Despite some fairly big changes in the structure of the POWER 7, IBM (NYSE: IBM) is promising backwards compatibility with the existing POWER 6 architecture. IBM’s System 575 and System 595 are what it calls “book upgradable.” A large device, called a book, holds the CPUs and memory systems and can be replaced without having to upgrade the whole system.

“In the past, IBM has had to do ‘forklift upgrades’ when it went from one architecture to the next,” said Nathan Brookwood, research fellow with Insight 64, a semiconductor consultancy. “This lets people preserve what they already have and get further life out of it.”

Indeed, IBM acknowledges that this helps customers preserve investments in their high-end systems and also calms fears of being the server only to have it be obsolete in six months, since it is upgradable.

Steve Sibley, manager of Power Systems Offering Management at IBM, said IBM is not sitting still, despite owning 37 percent of the Unix server market compared to 24 percent for Sun.

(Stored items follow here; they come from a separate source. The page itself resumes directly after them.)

Simulation summary

RbClF in I4/mmm / r²SCAN / one-third of the trace of the high-frequency dielectric tensor: 2.526 / direction-averaged n(0): 1.589 / birefringence Δn (n_e − n_o): 0.419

Within DFT (PBE), TaNi$_{3}$Cu$_{3}$Ga [Pmmm] (-2.4% [100] uniaxial strain) is found to have a density of electronic states g(E) within roughly 0.2 eV on either side of the Fermi level of 1.080 states/eV per atom, an energy relative to the unstrained structure of 1.403 meV atom⁻¹ and a uniaxial tensile stress (negative in compression) of -1.079 GPa.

First-principles data

| formula | system | method | remark | shortest bond from adsorbate Al to surface Ni [Å] | shortest bond from adsorbate Al to surface Al [Å] | Al-I bond length within the adsorbate [Å] |
|---|---|---|---|---|---|---|
| AlI* on Al/Ni-terminated NiAl(110) precovered with 10.7 O*/nm² | periodic surface cell of 0.94 square nanometres | rev-vdW-DF2 | the surface itself rearranges | 2.76 | 2.85 | 2.48 |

“We’re now the highest performing processor in the industry. Certainly Nehalem [from Intel] has narrowed that gap,” he told InternetNews.com. “They certainly came out with a very strong processor from a performance standpoint. So were extending our performance leadership with more performance per core.”

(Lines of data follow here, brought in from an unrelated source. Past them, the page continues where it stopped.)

{"formula": "oldhamite (calcium monosulfide)", "case": "at 300 K", "xc": "DFT (r2SCAN)", "median phonon mean free path for heat conduction [nm]": 43, "median heat-carrier speed [km/s]": 3.5, "median relaxation time τ of the heat carriers [ps]": 11}
{"formula": "carborundum", "sg": "P3m1", "case": "at 300 K", "xc": "DFT (r2SCAN)", "median phonon mean free path for heat conduction [nm]": 720, "median heat-carrier speed [km/s]": 7.0, "median relaxation time τ of the heat carriers [ps]": 87}
{"formula": "lanthanum zirconium oxide pyrochlore", "case": "at 300 K", "xc": "DFT (r2SCAN)", "median phonon mean free path for heat conduction [nm]": 20, "median heat-carrier speed [km/s]": 3.4, "median relaxation time τ of the heat carriers [ps]": 5.0}
{"formula": "Li2Ba2US5", "sg": "C2/m", "case": "at 600 K", "xc": "DFT (r2SCAN)", "median phonon mean free path for heat conduction [nm]": 16, "median heat-carrier speed [km/s]": 2.0, "median relaxation time τ of the heat carriers [ps]": 7.2}
{"formula": "BaSn2S5", "sg": "Pccn", "case": "at 300 K", "xc": "r2SCAN+rVV10", "median phonon mean free path for heat conduction [nm]": 26, "median heat-carrier speed [km/s]": 2.0, "median relaxation time τ of the heat carriers [ps]": 13}
{"formula": "FeCrF6", "sg": "R-3", "case": "at 300 K", "xc": "r2SCAN+U", "median phonon mean free path for heat conduction [nm]": 23, "median heat-carrier speed [km/s]": 3.4, "median relaxation time τ of the heat carriers [ps]": 6.3}
{"formula": "BaCaSi", "sg": "Pnma", "case": "at 600 K", "xc": "DFT (r2SCAN)", "median phonon mean free path for heat conduction [nm]": 20, "median heat-carrier speed [km/s]": 1.9, "median relaxation time τ of the heat carriers [ps]": 9.3}
{"formula": "IrSn4", "sg": "P3121", "case": "at 600 K", "xc": "DFT (r2SCAN)", "median phonon mean free path for heat conduction [nm]": 36, "median heat-carrier speed [km/s]": 2.1, "median relaxation time τ of the heat carriers [ps]": 13}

IBM is also extending the number of cores. POWER 6 only has two cores per processor. POWER 7 will have up to eight. Despite that, Sibley said the chips will have three times the performance of POWER 6 in the same power envelope.

IBM is also focused on virtualization improvements and increasing the processor’s consolidation capabilities. For customers looking to consolidate, the POWER 7 will support up to 1,000 virtual machines on a single system.

“This is not a business where you can rest on your laurels,” Brookwood said. “It may very well be that Sun’s out of the running but Intel is still there with Itanium and you also have the ever-increasing move of x86 servers into the high end space. So you have to keep going.”

New virtualization software

Along with the new processor, IBM announced that the PowerVM hypervisor that partitions Power Systems machines has a feature called Live Partition Mobility, which will give customers control over their systems and allow them to move workloads from one machine to another.

Although the POWER 7 is a RISC-based system and not compatible with x86 servers, the new systems software, called IBM Systems Director VMControl, gives clients a tool to manage virtual servers. They can discover, display, monitor and locate virtual resources, bring up new virtual environments or move them from one system to the next.

Sibley said the software would even allow for migration of a virtual machine from different vendors, like HP (NYSE: HPQ) and Dell (NASDAQ: DELL) to IBM System i machines. The one requirement, besides that they all be x86, is using the same hypervisor. A virtual machine using Microsoft’s Hyper-V cannot be used to a machine running VMware’s ESXi.